Elian Gonzalez, the six-year-old Cuban boy who clung to an inner-tube for two days after watching his mother and 10 others drown during a failed attempt at crossing the Atlantic Ocean, has become a pawn of sensationalized, unscrupulous geopolitics.

The boy’s father, Juan Miguel Gonzales, wants his son returned to his custody in Cuba. But many Americans, including many among the sizable Cuban population in South Florida, contend that Elian should remain with relatives in Miami, as his mother wanted.

The State Department and the Immigration and Naturalization Service have succumbed for the time being to intense pressure, turning the boy’s fate over to the federal courts. In Congress, Rep. Dan Burton (R-Ind.) has tried to keep Elian in the U.S. by issuing a subpoena for him to testify in front of a House subcommittee.

Yet under American immigration policy, the boy should be returned to Cuba. If he had avoided apprehension and touched American soil, Elian would have been granted political asylum. Because he is a minor, Gonzalez became a special case.

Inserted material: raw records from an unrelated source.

Relaxed structures: P61 In2Se3(10-10) on Pmn21 Ag3PS4(100)

1 cell of In2Se3(10-10) on 3 of Ag3PS4(100), with [1-210] along [010]; the film is strained by +0.8% and −4.8% in the plane and +2.6% along its normal. The learned potential PET-MAD placed the film on the substrate, for up to three pairs of terminations. DFT then relaxed up to 6 Å on each side of the interface, with the rest of the substrate held and the rest of the film rigid, and the same atoms of each slab alone.

The interface (54 Ag, 48 In, 18 P, 72 S and 72 Se atoms), relaxed in r2SCAN+rVV10:
264
Lattice="0 6.8547 0 -19.4661 0 0 0 0 64" pbc="T T F"
S -17.16 4.721 7.447
S -10.672 4.721 7.447
S -4.183 4.721 7.447
Ag -16.828 2.482 8.062
Ag -10.339 2.482 8.062
Ag -3.85 2.482 8.062
S -14.209 5.432 8.78
S -7.72 5.432 8.78
S -1.231 5.432 8.78
P -16.23 5.496 9.07
P -9.741 5.496 9.07
P -3.252 5.496 9.07
S -17.081 0.536 9.328
S -10.592 0.536 9.328
S -4.103 0.536 9.328
Ag -13.18 0.552 9.748
Ag -6.692 0.552 9.748
Ag -0.203 0.552 9.748
Ag -15.918 2.122 10.911
Ag -9.43 2.122 10.911
Ag -2.941 2.122 10.911
S -16.779 4.559 10.852
S -10.29 4.559 10.852
S -3.801 4.559 10.852
Ag -19.328 4.883 11.021
Ag -12.839 4.883 11.021
Ag -6.35 4.883 11.021
S -13.479 2.406 11.335
S -6.99 2.406 11.335
S -0.501 2.406 11.335
P -19.299 1.339 12.989
S -17.26 1.321 12.989
P -12.811 1.339 12.989
S -10.771 1.321 12.989
P -6.322 1.339 12.989
S -4.282 1.321 12.989
Ag -16.243 5.852 12.989
Ag -9.754 5.852 12.989
Ag -3.265 5.852 12.989
S -13.677 6.331 12.989
S -7.188 6.331 12.989
S -0.699 6.331 12.989
S -13.446 2.363 14.664
S -6.957 2.363 14.664
S -0.468 2.363 14.664
Ag -19.129 4.81 14.676
Ag -12.64 4.81 14.676
Ag -6.152 4.81 14.676
Ag -15.885 2.045 15.081
Ag -9.396 2.045 15.081
Ag -2.907 2.045 15.081
S -16.69 4.492 15.092
S -10.201 4.492 15.092
S -3.712 4.492 15.092
S -16.921 0.523 16.767
S -10.432 0.523 16.767
S -3.943 0.523 16.767
Ag -12.999 1.003 16.767
Ag -6.51 1.003 16.767
Ag -0.021 1.003 16.767
P -16.055 5.516 16.767
S -14.015 5.534 16.767
P -9.566 5.516 16.767
S -7.527 5.534 16.767
P -3.078 5.516 16.767
S -1.038 5.534 16.767
S -16.69 4.492 18.442
S -10.201 4.492 18.442
S -3.712 4.492 18.442
Ag -15.885 2.045 18.454
Ag -9.396 2.045 18.454
Ag -2.907 2.045 18.454
S -13.446 2.363 18.871
S -6.957 2.363 18.871
S -0.468 2.363 18.871
Ag -19.129 4.81 18.859
Ag -12.64 4.81 18.859
Ag -6.152 4.81 18.859
P -19.299 1.339 20.546
S -17.26 1.321 20.546
P -12.811 1.339 20.546
S -10.771 1.321 20.546
P -6.322 1.339 20.546
S -4.282 1.321 20.546
Ag -16.243 5.852 20.546
Ag -9.754 5.852 20.546
Ag -3.265 5.852 20.546
S -13.677 6.331 20.546
S -7.188 6.331 20.546
O -2.712 -7.524 -5.235
O -2.683 -4.516 -5.248
O -8.774 -2.957 -5.197
O -8.758 0.004 -5.242
O -8.737 2.999 -5.225
Ga -6.896 -12.072 -4.553
Ga -12.964 -7.545 -4.571
Ga -6.86 -2.996 -4.558
Ga -6.886 0.017 -4.601
Ga -6.88 3.019 -4.553
Ga -6.883 -9.066 -4.519
Ga -6.889 -6.023 -4.546
O -11.061 -7.549 -4.254
O -11.061 -4.527 -4.279
O -4.968 -15.088 -4.242
O -5.008 -12.069 -4.234
O -5.005 -9.042 -4.228
O -5.011 -6.024 -4.237
O -4.989 -3.011 -4.233
O -11.097 -1.496 -4.234
O -5.013 -0.003 -4.218
O -11.07 1.504 -4.248
Ga -4.009 -4.527 -3.97
Ga -4.004 -1.5 -4
Ga -10.093 0 -3.953
Ga -10.082 3.008 -3.957
Ga -4.021 -13.571 -3.944
Ga -4.039 -10.557 -3.945
Ga -10.125 -9.071 -3.898
Ga -4.025 -7.53 -3.945
Ga -10.094 -6.037 -3.945
Ga -10.136 -3.001 -3.924
O -7.23 -10.57 -3.393
O -7.243 -7.528 -3.406
O -7.222 -4.495 -3.401
O -7.198 -1.463 -3.408
O -7.191 1.479 -3.375
O -3.534 -13.566 -2.194
O -3.543 -10.557 -2.196
O -9.612 -9.056 -2.166
O -3.551 -7.537 -2.19
O -9.623 -6.036 -2.198
O -3.571 -4.523 -2.203
O -9.636 -3.011 -2.188
O -3.614 -1.466 -2.226
O -3.65 1.474 -2.189
Ga -6.916 -1.547 -1.661
Ga -6.771 -10.555 -1.636
Ga -6.772 -7.531 -1.644
Ga -6.764 -4.508 -1.63
O -5.789 -9.043 -1.367
O -5.789 -6.018 -1.357
O -11.844 -4.514 -1.386
O -5.789 -12.064 -1.344
O -5.807 -2.952 -1.312
Ga -3.842 -3.017 -1.099
Ga -3.888 -12.064 -1.047
Ga -3.895 -9.048 -1.045
Ga -9.948 -7.543 -1.025
Ga -3.897 -6.033 -1.034
Ga -9.965 -4.532 -1.042
Ga -3.713 0.003 -1.035
O -2.02 -9.056 -0.366
O -2.033 -6.027 -0.359
O -8.112 -4.534 -0.362
O -1.997 -3.019 -0.386
O -8.091 -7.544 -0.346
O -4.06 -10.568 0.354
O -4.064 -7.549 0.354
O -10.129 -6.04 0.352
O -4.063 -4.502 0.361
Ga -2.189 -10.562 1.026
Ga -2.207 -7.542 1.041
Ga -2.181 -4.533 1.027
O -6.378 -9.063 1.363
O -6.371 -6.057 1.383
Ga -5.398 -10.57 1.623
Ga -5.386 -7.565 1.647
O -2.514 -12.071 2.184
O -2.538 -9.065 2.183
O -2.566 -6.032 2.186
Ga -1.995 -12.078 3.927
Ga -2.087 -9.062 3.946

A periodic cell (ClGa68NO100, charge +1, net moment 1 μB), relaxed in DD-r2SCAN (26.5% exact exchange):
170
Lattice="-3.3153 -4.5262 -11.2031 -1.3831 -12.0698 5.6015 -10.7797 6.0349 -5.6015" pbc="T T T"
Ga -13.394 1.51 -15.158
O -12.941 -4.533 -13.389
O -12.966 -1.506 -13.394
O -12.962 1.503 -13.392
Ga -10.09 -3.04 -12.839
Ga -10.096 -0.03 -12.848
O -9.102 -4.557 -12.551
O -9.105 -1.534 -12.557
Ga -13.297 -3.013 -12.252
Ga -13.303 -6.031 -12.233
Ga -13.302 -0.002 -12.24
O -11.401 -6.038 -11.552
O -5.323 -4.534 -11.581
O -11.435 -3.015 -11.565
O -11.424 -0.01 -11.56
O -7.352 -6.039 -10.956
O -13.47 -7.539 -10.843
O -13.473 -4.533 -10.849
O -7.376 -3.044 -10.838
O -13.465 -1.507 -10.848
Ga -11.578 -10.574 -10.162
Ga -11.648 -7.569 -10.155
Ga -5.465 -6.037 -10.182
Ga -11.641 -4.498 -10.166
Ga -5.49 -3.019 -10.177
Ga -11.588 -1.5 -10.169
Ga -11.595 1.505 -10.168
Ga -8.905 -6.042 -10.055
O -3.583 -6.036 -9.867
O -9.743 -4.481 -9.873
O -9.75 -7.595 -9.809
O -9.691 -1.517 -9.826
O -9.701 1.499 -9.84
Ga -8.711 -0.004 -9.556
Ga -8.678 -9.069 -9.524
Ga -8.689 -3.015 -9.531
O -11.931 -12.078 -9.008
O -11.957 -9.079 -9.008
O -5.783 -7.551 -9.028
O -11.932 -6.024 -9.023
O -5.778 -4.521 -9.031
O -11.952 -3 -9.009
O -5.848 -1.519 -9.012
O -11.938 0.004 -9.012
O -11.903 3.026 -9.023
Cl -7.939 -6.02 -8.008
O -8.24 -12.11 -7.792
O -8.237 -9.103 -7.757
O -8.271 -2.99 -7.756
O -8.241 0.028 -7.799
Ga -11.485 -6.004 -7.26
Ga -11.485 -2.985 -7.253
Ga -5.393 -1.503 -7.253
Ga -11.483 0.016 -7.251
Ga -11.46 3.025 -7.259
Ga -5.398 -13.583 -7.249
Ga -5.404 -10.571 -7.247
Ga -11.49 -9.098 -7.249
Ga -5.383 -7.559 -7.246
Ga -5.385 -4.511 -7.247
O -4.412 -12.076 -6.967
O -10.486 -10.599 -6.959
O -4.411 -9.067 -6.956
O -10.479 -4.495 -6.982
O -4.406 -3.006 -6.954
O -10.49 -1.487 -6.958
O -10.484 1.515 -6.971
O -10.467 4.529 -6.995
N -10.458 -7.547 -6.949
O -4.428 -6.035 -6.949
Ga -8.597 -13.607 -6.63
Ga -8.589 -10.632 -6.635
Ga -2.509 -3.018 -6.65
Ga -8.593 -1.449 -6.643
Ga -8.594 1.525 -6.631
Ga -8.605 -7.717 -6.459
Ga -8.66 -4.371 -6.465
O -6.722 -13.596 -5.957
O -12.812 -9.071 -5.96
O -12.801 -6.017 -5.965
O -6.721 -1.499 -5.962
O -6.717 1.514 -5.951
O -6.72 -10.582 -5.943
O -6.723 -7.574 -5.936
O -6.724 -4.487 -5.94
O -2.665 -1.504 -5.262
O -8.76 -12.092 -5.239
O -8.748 -9.12 -5.169
O -8.743 -6.004 -5.248
O -2.683 -4.528 -5.246
O -8.774 -2.966 -5.185
O -8.759 0.013 -5.248
O -8.753 3.016 -5.24
Ga -6.886 -12.081 -4.554
Ga -12.967 -7.543 -4.579
Ga -6.86 -3.001 -4.554
Ga -6.881 0.017 -4.577
Ga -6.888 3.014 -4.551
Ga -6.858 -9.08 -4.514
Ga -6.873 -6.025 -4.532
O -4.979 -15.088 -4.251
O -11.034 -7.546 -4.347
O -11.059 -4.52 -4.255
O -4.995 -12.073 -4.235
O -4.979 -9.052 -4.225
O -4.991 -6.038 -4.234
O -4.983 -3.013 -4.227
O -11.084 -1.495 -4.229
O -4.991 0.003 -4.239
O -11.062 1.502 -4.245
Ga -4.005 -4.53 -3.961
Ga -3.995 -1.501 -3.989
Ga -10.085 3.013 -3.956
Ga -4.015 -13.579 -3.947
Ga -4.012 -10.568 -3.945
Ga -10.115 -9.071 -3.917
Ga -3.994 -7.542 -3.944
Ga -10.086 -6.029 -3.949
Ga -10.121 -2.998 -3.908
Ga -10.08 0.001 -3.95
O -7.214 -10.579 -3.39
O -7.229 -7.541 -3.403
O -7.213 -4.508 -3.394
O -7.242 -1.496 -3.438
O -7.227 1.501 -3.4
O -3.543 -13.578 -2.194
O -3.546 -10.559 -2.19
O -9.632 -9.041 -2.178
O -3.552 -7.538 -2.182
O -9.631 -6.038 -2.197
O -3.554 -4.535 -2.198
O -9.623 -3.012 -2.17
O -3.515 -1.513 -2.243
O -3.546 1.504 -2.203
Ga -6.815 -1.507 -1.697
Ga -6.766 -10.561 -1.63
Ga -6.772 -7.537 -1.638
Ga -6.77 -4.512 -1.626
O -5.784 -12.072 -1.355
O -5.787 -9.047 -1.362
O -5.79 -6.024 -1.353
O -11.862 -4.523 -1.376
O -5.793 -2.987 -1.325
Ga -3.856 -3.02 -1.096
Ga -3.857 -0.008 -1.098
Ga -3.889 -12.068 -1.046
Ga -3.893 -9.05 -1.038
Ga -9.967 -7.537 -1.023
Ga -3.899 -6.035 -1.027
Ga -9.975 -4.534 -1.037
O -2.021 -9.044 -0.356
O -2.028 -6.024 -0.355
O -8.112 -4.529 -0.353
O -2.009 -3.015 -0.374
O -8.098 -7.539 -0.35
O -4.059 -10.557 0.355
O -4.063 -7.541 0.362
O -10.139 -6.037 0.351
O -4.063 -4.506 0.366
Ga -2.187 -10.557 1.031
Ga -2.198 -7.539 1.046
Ga -2.177 -4.533 1.032
O -6.378 -9.054 1.363
O -6.369 -6.036 1.382
Ga -5.389 -10.557 1.636
Ga -5.39 -7.551 1.652
O -2.498 -12.073 2.176
O -2.522 -9.057 2.189
O -2.543 -6.032 2.194
Ga -2.058 -12.069 3.941
Relaxed point defects in Ba2BiTaO6 (R-3)

Each is one defect in a periodic cell, named by the atoms that it adds and removes. Nearby atoms may have rearranged, and its site needn't be the most stable one. Unless it was free, the lattice is the bulk crystal's, which may come from another functional.

O in place of one Ta atom (Ba12Bi6O37Ta5, charge -1), loosely relaxed in r2SCAN:
60
Lattice="0 3.5183 9.8126 0 10.5547 0 -9.1407 5.2774 0" pbc="T T T"
Bi -3.281 5.182 0.012
Bi -9.139 5.324 0.082
Bi -6.014 10.475 0.055
O -5.124 4.608 0.924
O -1.407 3.873 1.065
O -1.838 9.893 1.096
Ba -9.137 12.259 1.061
Ba -6.13 7.078 1.223
Ba -3.064 12.291 1.185
O -2.944 7.242 1.281
O -7.709 9.627 1.275
O -5.964 12.361 1.297
O -7.775 14.601 1.344
O -8.836 6.964 1.416
O -4.705 9.466 1.419
Ta -0.038 3.487 2.43
Ta -6.135 14.085 2.428
Ta -2.898 8.825 2.462
O -4.363 13.796 3.07
O -0.365 5.164 3.254
O -1.268 8.317 3.349
O -6.33 5.169 3.479
O -3.191 10.521 3.495
O -1.3 2.543 3.599
O -7.67 8.237 3.673
Ba -6.051 10.479 3.701
Ba -3.011 5.365 3.774
O -3.951 7.91 3.779
O -7.101 13.027 3.761
Ba -9.136 15.909 4.041
Bi -6.052 7.041 4.902
Bi -9.086 12.241 4.914
Bi -3.155 12.424 4.861
O -1.781 11.414 6.043
O -9.029 13.943 6.077
O -7.556 16.842 6.122
O -4.578 5.716 6.204
O -1.837 6.357 6.196
Ba -9.125 8.491 6.245
Ba -2.86 8.955 6.168
O -4.972 11.573 6.169
O -5.898 8.915 6.285
Ba -6.358 14.202 6.272
O -2.681 14.237 6.277
O -7.723 11.092 6.372
Ta -3.032 5.286 7.363
Ta -6.099 10.531 7.369
O -0.26 10.372 7.934
O -4.466 9.969 8.422
Ba -6.34 6.895 8.525
O -3.431 6.913 8.463
Ba -2.89 12.243 8.502
Ba -9.101 12.451 8.519
O -1.464 4.803 8.559
O -1.291 9.71 8.568
O -6.245 12.143 8.611
O -4.275 14.742 8.589
O -7.33 9.559 8.67
O -0.13 12.399 8.697
O -7.515 14.901 8.721

O in place of one Bi atom (Ba12Bi5O37Ta6, charge -1), loosely relaxed in r2SCAN:
60
Lattice="0 3.5183 9.8126 0 10.5547 0 -9.1407 5.2774 0" pbc="T T T"
Bi -6.121 10.514 0.152
O -9.017 7.622 1.032
Ba -2.671 12.267 1.024
O -7.217 14.512 0.982
Ba -6.517 6.706 1.053
Ba -0.111 7.409 1.111
O -1.641 4.394 1.214
O -2.945 7.077 1.172
O -2.196 9.706 1.158
O -4.574 4.53 1.27
O -7.9 10.185 1.432
O -5.511 12.42 1.375
O -8.417 15.215 1.4
O -4.952 9.154 1.572
Ta -3.219 8.793 2.437
Ta -9.112 8.891 2.436
Ta -5.938 13.965 2.51
O -1.339 2.521 3.379
O -6.34 5.148 3.411
O -7.648 8.204 3.441
O -7.341 13.081 3.442
O -1.538 8.182 3.457
Ba -3.003 5.255 3.629
O -3.389 10.332 3.619
O -0.363 5.138 3.682
Ba -6.177 10.552 3.721
Ba -0.025 10.601 3.727
O -4.228 7.602 3.751
O -4.59 13.596 3.819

But what if the situation were reversed? What if, for example, a single-parent American family traveled to Cuba to visit relatives and the parent suddenly died? Surely Americans would want the children returned to the parent living in the U.S.

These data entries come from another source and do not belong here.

Relaxed structures from a DFT study of interstitial Ru in AlN (P63mc)

They can include metastable forms and reference structures, such as a clean host or a free molecule. Learned potentials proposed many of the starting structures, and made any amorphous part.

A periodic cell (Al32N32Ru), relaxed in r2SCAN:
65
Lattice="7.7677 2.6908 -4.9791 -1.5535 8.0724 -4.9791 7.7677 2.6908 4.9791" pbc="T T T"
N 4.695 9.93 -8.043
N 7.731 9.878 -8.012
Al 6.189 8.988 -7.416
Al 3.098 7.316 -5.795
N 3.087 9.125 -5.703
N 4.697 6.25 -5.648
N 7.743 6.276 -5.54
N 6.159 8.957 -5.524
N 9.214 8.943 -5.385
N 10.876 11.762 -5.367
Al 10.866 9.886 -5.271
Al 7.747 4.493 -4.955
Al 4.621 9.874 -4.959
Al 0.006 7.179 -4.936
Al 6.173 7.162 -4.938
Al 9.281 7.151 -4.936
Al 7.68 9.869 -4.911
Al 12.462 12.598 -4.932
Ru 3.102 5.877 -4.036
N 10.868 4.443 -3.108
N 7.761 4.503 -3.06
N 9.306 7.142 -3.063
N 12.416 7.131 -3.067
N 4.63 9.873 -3.052
N 1.534 4.535 -3.035
N 4.651 4.512 -3.037
N 6.224 7.193 -3.03
N 7.703 9.897 -3.037
N 14.002 9.898 -3.039
N 10.859 9.903 -2.867
Al 9.247 8.942 -2.59
Al 12.469 8.932 -2.594
Al 10.857 11.795 -2.649
Al -0.003 3.612 -2.454
Al 6.218 3.626 -2.459
Al 9.306 3.593 -2.474
Al 10.857 6.226 -2.542
Al 7.761 6.276 -2.46
Al 3.08 3.61 -2.438
Al 6.18 8.98 -2.444
Al 3.086 9.056 -2.352
Al 1.456 6.345 -2.299
Al 4.729 6.338 -2.301
N 3.093 7.269 -2.255
N 10.851 6.115 -0.712
N 9.257 8.961 -0.662
N 1.533 0.902 -0.561
N 3.082 3.609 -0.552
N 6.215 3.592 -0.564
N 9.281 3.558 -0.574
N 7.776 6.271 -0.568
N 13.982 6.286 -0.584
N 6.21 8.974 -0.553
N 4.742 6.248 -0.408
Al 9.371 7.111 -0.079
Al 12.359 7.089 -0.084
Al 3.092 1.791 -0.007
Al 4.664 4.454 0.036
Al 7.752 4.489 0.025
Al 10.809 4.457 0.031
Al 6.265 7.198 0.066
N 7.747 4.511 1.922
N 10.791 4.54 1.908
Al 6.213 3.591 2.508
Al 9.284 3.606 2.531

A periodic cell (Al32N32Ru, charge -1, atomic moments summing to 0.9 μB), relaxed in r2SCAN:
65
Lattice="7.7677 2.6908 -4.9791 -1.5535 8.0724 -4.9791 7.7677 2.6908 4.9791" pbc="T T T"
Al 6.252 8.864 -8.431
N 4.609 9.98 -8.317
Al 3.227 9.029 -7.403
Ru 5.829 9.827 -6.485
N 4.671 6.318 -5.564
N 7.732 6.334 -5.605
N 9.308 9.006 -5.565
N 10.824 11.655 -5.573
N 2.967 8.964 -5.473
Al 12.364 12.634 -5.207
Al 4.646 4.526 -4.986
Al 7.747 4.538 -5.012
Al 3.097 7.179 -4.959
Al 9.288 7.218 -4.995
Al 10.864 9.897 -4.96
Al 6.203 7.151 -4.87
Al 7.804 9.913 -4.866
N 6.223 8.944 -4.685
Al 4.46 9.842 -4.743
N 0.108 7.177 -3.305
N 1.556 4.485 -3.077
N 4.636 4.506 -3.093
N 7.769 4.557 -3.148
N 3.094 7.181 -3.071
N 9.329 7.217 -3.105
N 12.381 7.211 -3.071
N 10.923 9.925 -3.07
N 10.774 4.486 -3.041
N 6.207 7.082 -2.903
N 4.531 9.926 -2.871
N 7.876 9.94 -2.918
Al 6.225 8.982 -2.745
Al 6.23 3.653 -2.564
Al 9.187 3.491 -2.455
Al 3.113 3.601 -2.471
Al 1.522 6.288 -2.503
Al 4.605 6.263 -2.477
Al 7.825 6.277 -2.496
Al 10.85 6.278 -2.48
Al 2.985 8.96 -2.451
Al 9.403 8.991 -2.486
Al 12.463 9.027 -2.502
N 1.506 0.971 -0.627
N 3.062 3.604 -0.576
N 6.151 3.621 -0.556
N 7.841 6.23 -0.631
N 4.58 6.257 -0.615
N 10.892 6.3 -0.586
N 13.964 6.383 -0.631
N 9.386 8.928 -0.623
N 9.373 3.635 -0.523
N 6.227 8.954 -0.512
Al 6.218 7.042 -0.245
Al 7.863 9.925 -0.21
Al 4.6 4.5 0.018
Al 7.772 4.452 -0.001
Al 10.899 4.525 0.044
Al 9.335 7.167 0.003
Al 3.011 1.821 0.051
N 6.234 7.024 1.658
N 7.773 4.484 1.891
N 10.933 4.522 1.933
Al 7.753 6.293 2.446
Al 6.183 3.672 2.488
Al 9.362 3.66 2.489

A periodic cell (Al32N32Ru, charge -1, atomic moments summing to 0.9 μB), relaxed in r2SCAN:
65
Lattice="7.7677 2.6908 -4.9791 -1.5535 8.0724 -4.9791 7.7677 2.6908 4.9791" pbc="T T T"
N 7.79 9.832 -8.037
Al 6.28 8.925 -7.361
Al 3.065 8.901 -7.34
N 4.717 9.814 -7.191
N 10.861 11.598 -5.747
N 4.667 6.248 -5.57
N 7.799 6.204 -5.56
N 9.382 8.944 -5.567
N 3.02 8.898 -5.41
N 6.352 8.884 -5.393
Al 4.684 9.827 -5.256
Al 3.111 7.109 -4.954
Al 6.249 7.07 -4.979
Al 9.32 7.154 -4.977
Al 7.872 9.878 -4.972
Al 10.915 9.906 -4.965
Al 7.701 4.377 -4.934
N 1.57 4.463 -3.067
N 10.843 4.501 -3.099
N 3.122 7.11 -3.087
N 6.239 7.061 -3.116
N 9.307 7.185 -3.089
N 12.369 7.199 -3.106
N 10.884 9.846 -3.055
N 7.862 9.888 -3.108
N 14.011 9.858 -3.068
N 4.683 4.49 -3.006
N 7.818 4.495 -3.015
N 4.714 9.818 -2.967
Al 6.37 8.865 -2.752
Al 3.051 8.92 -2.652
Al 0.031 3.556 -2.468
Al 3.126 3.561 -2.47
Al 9.346 3.571 -2.464
Al 1.584 6.242 -2.473
Al 4.677 6.272 -2.466
Al 7.803 6.267 -2.461
Al 10.848 6.282 -2.497
Al 9.349 8.953 -2.467
Al 12.436 8.969 -2.482
Al 6.311 3.659 -2.282
Al 4.863 9.745 -0.935
N 13.959 6.339 -0.817
N 6.431 8.824 -0.845
N 1.509 0.845 -0.555
N 3.111 3.573 -0.577
N 9.387 3.587 -0.575
N 4.683 6.302 -0.574
N 7.79 6.257 -0.572
N 10.808 6.305 -0.63
N 9.337 8.947 -0.575
N 6.242 3.672 -0.388
Al 3.045 1.781 0.008
Al 4.628 4.518 0.01
Al 7.857 4.498 0.039
Al 10.981 4.524 0.034
Al 12.402 7.116 -0.022
Al 6.248 7.169 -0.006
Al 9.31 7.17 0.013
Al 7.765 9.821 0.004
Ru 13.302 5.033 0.919
N 7.809 4.489 1.896
N 10.819 4.456 1.989
Al 6.2 3.648 2.292
Al 9.298 3.561 2.534

A periodic cell (Al32N32Ru, charge -2), relaxed in r2SCAN:
65
Lattice="7.7677 2.6908 -4.9791 -1.5535 8.0724 -4.9791 7.7677 2.6908 4.9791" pbc="T T T"
N 4.708 9.851 -8.012
Al 6.287 8.911 -7.411
Al 3.144 9.015 -7.432
Ru 8.505 8.941 -6.524
N 4.775 6.197 -5.596
N 3.083 9.048 -5.577
N 7.773 6.21 -5.457
N 10.883 11.618 -5.514
N 6.083 8.96 -5.386
Al 3.275 7.234 -5.241
Al 4.707 4.449 -4.94
Al 7.782 4.434 -4.896
Al 9.314 7.141 -4.864
Al 6.248 7.161 -4.92
Al 4.59 9.893 -4.883
Al 10.894 9.861 -4.859
Al 12.439 12.525 -4.931
Al 7.659 9.994 -4.761
N 9.346 8.975 -4.636
Al 1.77 6.27 -3.436
N -0.048 7.149 -3.355
N 3.349 7.241 -3.356
N 1.655 4.341 -3.321
N 12.428 7.135 -3.078
N 13.955 9.829 -3.11
N 7.81 4.388 -3.003
N 10.878 4.399 -3.039
N 4.696 4.458 -3.037
N 6.256 7.136 -3.032
N 4.605 9.889 -3
N 9.343 7.033 -2.892
N 7.664 9.936 -2.851
N 10.986 9.904 -2.869
Al 9.335 8.947 -2.721
Al 3.109 3.594 -2.468
Al 7.764 6.181 -2.456
Al 10.929 6.18 -2.466
Al 4.673 6.264 -2.495
Al 3.086 8.87 -2.456
Al 6.142 8.939 -2.475
Al 12.5 8.908 -2.477
Al 9.386 3.397 -2.371
Al 6.25 3.551 -2.427
Al 0.063 3.791 -2.414
N 1.553 0.931 -0.582
N 10.985 6.214 -0.607
N 4.626 6.268 -0.586
N 7.703 6.267 -0.596
N 6.151 8.918 -0.614
N 3.092 3.568 -0.548
N 6.202 3.601 -0.529
N 14.009 6.235 -0.532
N 9.393 8.941 -0.504
N 9.272 3.708 -0.434
Al 9.355 7.035 -0.208
Al 7.715 9.863 -0.212
Al 3.084 1.769 0.05
Al 4.633 4.479 0.016
Al 6.19 7.166 0.007
Al 7.719 4.548 0.106
Al 10.892 4.47 0.061
N 10.906 4.476 1.943
N 7.736 4.574 1.989
Al 9.294 3.681 2.537
Al 6.23 3.602 2.555

A periodic cell (Al32N32Ru, charge -3, atomic moments summing to 0.4 μB), relaxed in r2SCAN:
65
Lattice="7.7677 2.6908 -4.9791 -1.5535 8.0724 -4.9791 7.7677 2.6908 4.9791" pbc="T T T"
Al 6.365 8.874 -8.469
N 4.687 9.93 -8.441
Al 3.347 9.037 -7.336
Ru 5.737 9.659 -6.557
N 7.72 6.343 -5.589
N 10.817 11.66 -5.605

Presidential candidate John McCain, a former prisoner of war in Vietnam, surely wouldn’t agree that Cuba would have the right to keep the child. Yet McCain and Republican contender George W. Bush both think that Gonzalez shouldn’t be returned to his father in Cuba.

The real question is what is in the child’s best interests – whether communism is reason enough that a young boy should be kept from his father, a man who seems content to live in the hemisphere’s only communist nation.

Ultimately, Elian belongs with his remaining parent. No political ideology is so heinous as to supercede the bond between a son and his father.